Boom. White meat and dark meat. All ready for the week. And now all the bones are in the stock pot.
[Now, if I hadnt roasted a chicken and instead had raw chicken backs or turkey necks instead, I would put a little olive oil in the bottom of the stock pot and brown the backs or necks a bit (Dont worry about them being all the way cooked – they will boil for the next 4 hours). After they had a bit of color (i.e. flavor) I would continue with the stock in the following manner.]
So now I get some veggies and seasonings ready to throw in to add extra flavor.

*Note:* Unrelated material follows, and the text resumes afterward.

Estimates from a network trained on simulations for known or invented materials (not calculations)

Formula & Symmetry & Method & ε_∞ \\
\hline
InAsSeS3 & P1, triclinic & ML-r2SCAN & 5.8 \\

I use about 4 ribs of celery, 4 carrots, an onion, 3 cloves of garlic, salt, whole peppercorns, and bay leaf. I run a wet towel over the carrots and celery to get off any extra dirt and then rough chop them.
Then I quarter the onion, skin-on and all! And smash about 3-4 garlic cloves.
Then I throw the veggies in the pot and add about a tablespoon each of salt and peppercorns and then 2-3 bay leaves.
Fill the pot up with water (approximately 3 ‘where else?’ glasses full…96 ounces total?).
Bring everything up to a boil and then reduce down to a low simmer. Simmer for 4-5 hours. If you are losing water too quickly, you can always add more water but you dont want to dilute your stock too much. Just make sure your simmer is very low. You can stir the pot occasionally if you’re around, but I’ve also let this go while Ive been out running errands. It doesnt need a babysitter. After 4-5 hours you will have pretty much sucked out all the flavor from the chicken and vegetables.
And now you have some liquid gold! All you need to do it strain out the bones and veggies! I usually use a bit of cheese cloth in my strainer as well to catch as much of the grit as possible, but I was out this time.
All the fat in the chicken stock rises to the top and will solidify in the fridge overnight. You can just take a spoon and scoop off the layer of fat and throw it away the next day. Now you are all ready to make some homemade soup, risotto, shepards pie, or anything else you want!